* Work item A *
Check these statements against the text on preferred stock dividends, answering yes or no for each and quoting the exact words that decide it: (i) 87,710 shares of Preferred Stock were issued during the quarter. (ii) The remaining $194,000 will be amortized over a three-month period. (iii) Once the discount is fully recognized, further preferred dividends related to it will accumulate.
* Work item B *
In one to three sentences, explain why the discounts available to holders of the Preferred Stock are recognized as dividends, according to the text on preferred stock dividends.

* Text *

+---+

Net income for second quarter 1997 increased  to approximately 
$149,000 as compared to the prior year quarter of $65,000.  
Preferred stock dividends accumulated, related to the issuance of 
87,710 shares of Preferred Stock during the quarter, resulted in 
a net loss attributable to common shareholders of $74,000.  
Preferred dividends in the amount of $223,000 accumulated during 
the period, which includes $193,000 attributable to the 15% 
discount available to holders of the Preferred Stock in acquiring 
Common Stock upon ultimate conversion.  Such discounts must be 
recognized as dividends under generally accepted accounting 
principles.   The total discount which is treated as a dividend 
(i.e., $387,000), is required to be amortized over the minimum 
period from issuance to the first date of convertibility, August 
1, 1997. The remaining $194,000 (i.e., $387,000 less $193,000 
recognized in the quarter ended May 31, 1997) will be amortized 
over the two-month period prior to August 1, 1997 in the third 
quarter.  Once fully recognized by August 1, 1997, no additional 
preferred dividends will accumulate related to this conversion 
discount.

+---+

* Given information *

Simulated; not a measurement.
{"formula": "Cr2NbV3(PO4)6", "space_group": "P1", "property": "band gap and magnetic moments under pressure", "method": {"name": "r²SCAN+U (U = 1 eV on Cr and 1 eV on V), from cells of slightly less and more volume with the shape and atoms relaxed, at 0 K", "program": "dft", "known_error": "In our tests of r²SCAN on nine mostly stiff crystals without moments, the gap's dE/d ln V was on average 1.0 eV from the measured one and its dE/dP 7 meV per GPa, though a soft crystal's error per GPa can be many times that, and those tests say nothing of a magnet's slopes."}, "notes": ["The remaining notes are on the crystal's structure and ground state.", "In our tests on oxides, the gap in r²SCAN with a U missed measured ones by 0.5 eV on average, and was about as often too wide as too narrow.", "r²SCAN+U can choose the wrong magnetic order, or give one to a crystal that really has none.", "With a U, an order of the d orbitals can distort a crystal far more than it really does."], "caution": "Some of these results are doubtful; see the notes after them.", "values": {"gap_slope_with_pressure_meV_per_GPa": null, "gap_slope_with_log_volume_eV": null, "least_direct_gap_slope_with_log_volume_eV": 7.52, "log_moment_slope_with_log_volume": 0.17, "hydrostatic_bulk_modulus_GPa": 133}, "structure": {"cell": {"a": 8.475, "b": 8.477, "c": 8.625, "alpha": 91.89, "beta": 117.88, "gamma": 119.31}, "sites": [["Cr", "1a", 0, 0, 0], ["Cr", "1a", 0.0117, 0.5063, 0.5114], ["Nb", "1a", 0.3009, 0.8607, 0.1553], ["V", "1a", 0.2927, 0.3594, 0.6501], ["V", "1a", 0.7274, 0.1488, 0.871], ["V", "1a", 0.7336, 0.6496, 0.3702], ["P", "1a", 0.2219, 0.964, 0.7596], ["P", "1a", 0.2283, 0.4483, 0.9746], ["P", "1a", 0.5038, 0.7491, 0.5513], ["P", "1a", 0.5309, 0.2648, 0.4825], ["P", "1a", 0.7964, 0.5485, 0.0442], ["P", "1a", 0.8139, 0.0488, 0.2625], ["O", "1a", 0.0413, 0.2532, 0.9497], ["O", "1a", 0.0522, 0.7669, 0.6012], ["O", "1a", 0.1822, 0.9443, 0.9233], ["O", "1a", 0.1927, 0.1178, 0.6994], ["O", "1a", 0.2002, 0.4452, 0.786], ["O", "1a", 0.205, 0.6138, 0.0215], ["O", "1a", 0.3159, 0.5901, 0.5594], ["O", "1a", 0.3664, 0.0971, 0.2892], ["O", "1a", 0.392, 0.3174, 0.501], ["O", "1a", 0.3924, 0.8116, 0.3872], ["O", "1a", 0.4397, 0.4929, 0.1327], ["O", "1a", 0.4456, 0.01, 0.8357], ["O", "1a", 0.5797, 0.9933, 0.189], ["O", "1a", 0.5905, 0.5138, 0.885], ["O", "1a", 0.6251, 0.688, 0.5131], ["O", "1a", 0.6388, 0.2021, 0.6346], ["O", "1a", 0.6697, 0.9145, 0.7368], ["O", "1a", 0.7068, 0.4227, 0.459], ["O", "1a", 0.8294, 0.571, 0.2362], ["O", "1a", 0.8347, 0.8951, 0.3305], ["O", "1a", 0.8394, 0.3999, 0.0146], ["O", "1a", 0.8449, 0.0601, 0.1002], ["O", "1a", 0.9701, 0.2442, 0.4197], ["O", "1a", 0.9872, 0.7545, 0.0717]], "relaxed_in": "r²SCAN+U (U = 1 eV on Cr and 1 eV on V)", "starting_structure": "a calculated one from the Materials Project"}, "ground_state": {"method": "r²SCAN+U", "program": "dft", "energy_above_hull_meV_per_atom": 43, "band_gap_eV": 0.97, "magnetic_order": "ferrimagnetic", "kind_of_order_is_decided_in_this_method": false}, "notes_on_the_results": {"notes": ["With 2% less and more volume (steps of 0.02 in ln V), and the shape and atoms relaxed, in the same magnetic order, the pressure changes by +2.77 and −2.56 GPa, which is a bulk modulus of 133 GPa. Each 1% of volume changes a by 0.35%, b by 0.34% and c by 0.30%, and the angles too.", "The r²SCAN+U gap changes by −148 meV when squeezed and by +131 meV when stretched. Those make no single slope, as the top of the valence bands moves to another k-point when stretched. The squeezed side alone gives a dE/d ln V of 7.41 eV and the stretched side 6.56, and neither counts as a result.", "The least direct gap changes by −150 meV when squeezed and by +151 meV when stretched, so its dE/d ln V is 7.52 eV and its dE/dP is −56.4 meV per GPa.", "The integral of the spin density's size, which is 0.40 μB per atom, changes by −0.34% when squeezed and by +0.34% when stretched, so d ln m/d ln V is 0.17. The net moment doesn't change.", "The remaining notes are on the crystal's structure and ground state.", "The crystal's relaxation began in space group R3 with 36 atoms in the primitive cell, and didn't keep that symmetry.", "The magnetic order is undecided, since the lowest states are too close to rank with confidence."]}, "run_times": {"this_property": ["r²SCAN+U relaxation in a fixed cell, 9 runs (36 atoms, 5×5×5 k-mesh, spin-polarised): from 6.4 min (4 steps) to 12 min (8 steps) on 16 vCPUs (AMD EPYC), summing to 85 min.", "r²SCAN+U single point with band energies, 3 runs (36 atoms, 5×5×5 k-mesh, bands at 52 k-points, spin-polarised): 2.8 to 3.2 min each on 16 vCPUs (AMD EPYC), summing to 8.9 min.", "Together these used 25 vCPU-hours."]}}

+---+

* Task solution A *
(i) Yes: "the issuance of 87,710 shares of Preferred Stock during the quarter".
(ii) No: "will be amortized over the two-month period prior to August 1, 1997".
(iii) No: "no additional preferred dividends will accumulate related to this conversion discount".

* Task solution B *
Generally accepted accounting principles require such discounts to be recognized as dividends.